Please decide whether each statement agrees with the claim below, answering yes or no and quoting the words of the claim that decide it. 1. This claim depends on claim 1. 2. The error coding means has a C-bit input port and an N-bit output port. 3. The error signal decoding means is described as at least detecting the presence of errors in the N-bit data signals.

◆ **Extract**
--------------------------------

2. A system according to claim 1, wherein each of said interface units further comprises:
error coding means including an N-bit input port and a C-bit output port, said input port of said error coding means being coupled to receive said N-bit signal from said associated one of said stations, and said output port of said error coding means being coupled to C of said S input ports of each of said plurality S of controllable one-of-many multiplexing means, for generating C-bit error coding signals in response to said N data bits, and for applying said C error coding bits to said controllable one-of-many multiplexing means, whereby said error coding signals may be coupled over C bit paths of said S supernumerary bit paths extending through said switch means to a remote station;
error signal decoding means including an (N+C)-bit input port and an N-bit output port, for receiving N-bit data signals on an N-bit portion of said (N+C)-bit input port from a remote station by way of said plurality N of controllable single-bit (S+1)-to-one multiplexing means, and for receiving a plurality C of error coding signals related to said N-bit data signals on a C-bit portion of said (N+C)-bit input port, for at least detecting the presence of errors in said N-bit data signals, and for coupling N-bit data signals to said output port of said error signal decoding means;
a further plurality C of controllable single-bit (S+1)-to-one multiplexing means, each of said further plurality of controllable (S+1)-to-one multiplexing means including at least a single-bit first input port, an S-bit second input port, and an output port, for coupling said first input port to said output port in said first control state, and for coupling one bit of said second input port to said output port in said second control state, said first port of each of said further plurality C of (S+1)-to-one multiplexing means being coupled to one of C of said supernumerary bit paths of said associated one of said data ports of said switch means, said bit paths of said second input port of each of said C (S+1)-to-one multiplexing means being coupled to said S supernumerary bit paths of said associated one of said data ports of said switch means, for, in said first control state of said further (S+1)-to-one multiplexing means, coupling bits arriving on said one of said C supernumerary bit paths of said associated one of said data ports of said switch means to a corresponding one of said C-bit portions of said (N+C)-bit input port of said error signal decoding means, and for, in said second control state of said (S+1)-to-one multiplexing means of said one of said interface units, coupling information arriving from said supernumerary bit paths of said M bit paths of said associated one of said data ports of said switch means to one bit path of said N-bit portion of said error signal decoding means, whereby said N-bit data signal is coupled to said associated one of said stations.

--------------------------------

◆ **Data provided**

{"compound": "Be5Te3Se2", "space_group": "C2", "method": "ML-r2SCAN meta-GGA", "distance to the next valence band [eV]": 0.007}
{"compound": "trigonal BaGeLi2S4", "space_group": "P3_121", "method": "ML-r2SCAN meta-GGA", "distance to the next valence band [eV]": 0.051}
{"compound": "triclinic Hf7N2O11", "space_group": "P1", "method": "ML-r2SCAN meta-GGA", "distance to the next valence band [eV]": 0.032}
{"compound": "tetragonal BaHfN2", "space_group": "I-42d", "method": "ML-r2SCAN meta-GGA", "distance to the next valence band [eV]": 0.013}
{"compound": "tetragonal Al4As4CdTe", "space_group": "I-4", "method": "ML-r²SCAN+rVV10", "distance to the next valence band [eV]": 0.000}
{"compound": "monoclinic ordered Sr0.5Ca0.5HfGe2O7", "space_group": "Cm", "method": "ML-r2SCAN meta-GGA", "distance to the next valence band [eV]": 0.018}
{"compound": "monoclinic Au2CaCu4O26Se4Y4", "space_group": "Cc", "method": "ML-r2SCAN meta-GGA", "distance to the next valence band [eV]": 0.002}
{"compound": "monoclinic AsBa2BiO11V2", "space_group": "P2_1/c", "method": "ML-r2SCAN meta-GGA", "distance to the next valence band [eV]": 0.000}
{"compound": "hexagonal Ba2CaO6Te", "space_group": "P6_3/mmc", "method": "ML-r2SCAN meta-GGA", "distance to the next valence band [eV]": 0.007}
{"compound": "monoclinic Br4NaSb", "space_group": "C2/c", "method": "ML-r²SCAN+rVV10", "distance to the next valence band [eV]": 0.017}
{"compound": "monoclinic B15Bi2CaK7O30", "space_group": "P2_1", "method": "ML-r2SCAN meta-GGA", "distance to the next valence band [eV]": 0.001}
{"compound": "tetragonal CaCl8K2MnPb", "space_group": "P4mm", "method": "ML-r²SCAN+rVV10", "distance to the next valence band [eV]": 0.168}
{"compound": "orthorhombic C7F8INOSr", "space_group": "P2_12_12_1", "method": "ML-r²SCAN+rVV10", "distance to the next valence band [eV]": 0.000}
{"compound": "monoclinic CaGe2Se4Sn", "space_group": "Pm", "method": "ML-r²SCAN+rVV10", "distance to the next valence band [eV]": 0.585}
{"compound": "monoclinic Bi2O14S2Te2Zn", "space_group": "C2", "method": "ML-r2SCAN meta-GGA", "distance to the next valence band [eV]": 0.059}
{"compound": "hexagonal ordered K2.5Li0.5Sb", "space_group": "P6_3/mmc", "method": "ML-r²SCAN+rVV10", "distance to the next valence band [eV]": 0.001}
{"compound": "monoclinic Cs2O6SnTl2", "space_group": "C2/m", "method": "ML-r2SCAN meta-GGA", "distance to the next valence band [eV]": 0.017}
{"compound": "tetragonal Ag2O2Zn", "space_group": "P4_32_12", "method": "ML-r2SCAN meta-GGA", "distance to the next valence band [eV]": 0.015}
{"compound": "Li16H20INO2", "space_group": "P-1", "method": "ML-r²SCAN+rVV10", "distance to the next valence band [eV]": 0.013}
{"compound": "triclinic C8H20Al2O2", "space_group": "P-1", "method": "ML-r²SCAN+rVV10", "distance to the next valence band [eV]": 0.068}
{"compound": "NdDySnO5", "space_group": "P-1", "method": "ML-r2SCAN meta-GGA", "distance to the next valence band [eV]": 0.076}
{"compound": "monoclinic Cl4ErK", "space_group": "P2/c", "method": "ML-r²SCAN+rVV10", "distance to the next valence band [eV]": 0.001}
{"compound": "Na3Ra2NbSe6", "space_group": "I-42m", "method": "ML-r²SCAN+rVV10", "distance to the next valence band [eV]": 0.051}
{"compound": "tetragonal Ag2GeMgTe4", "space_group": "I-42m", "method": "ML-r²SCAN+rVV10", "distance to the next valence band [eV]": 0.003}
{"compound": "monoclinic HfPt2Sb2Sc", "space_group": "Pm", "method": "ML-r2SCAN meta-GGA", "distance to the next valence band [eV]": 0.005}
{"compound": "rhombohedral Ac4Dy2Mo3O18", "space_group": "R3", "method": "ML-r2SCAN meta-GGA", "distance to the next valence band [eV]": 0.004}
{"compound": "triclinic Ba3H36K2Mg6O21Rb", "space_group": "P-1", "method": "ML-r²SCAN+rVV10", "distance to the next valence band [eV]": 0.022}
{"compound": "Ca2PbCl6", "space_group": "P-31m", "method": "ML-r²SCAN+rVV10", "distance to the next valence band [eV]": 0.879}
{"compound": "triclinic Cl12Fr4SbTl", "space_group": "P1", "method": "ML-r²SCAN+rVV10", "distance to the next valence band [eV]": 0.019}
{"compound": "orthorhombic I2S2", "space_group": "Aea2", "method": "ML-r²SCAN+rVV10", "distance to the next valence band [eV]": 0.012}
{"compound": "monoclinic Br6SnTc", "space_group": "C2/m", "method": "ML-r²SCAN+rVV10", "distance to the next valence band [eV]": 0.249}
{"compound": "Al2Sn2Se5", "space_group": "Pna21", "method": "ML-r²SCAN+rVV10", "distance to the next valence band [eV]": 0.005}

--------------------------------

◆ **Answer section**
1. Yes: "A system according to claim 1"
2. No: "error coding means including an N-bit input port and a C-bit output port"
3. Yes: "for at least detecting the presence of errors in said N-bit data signals"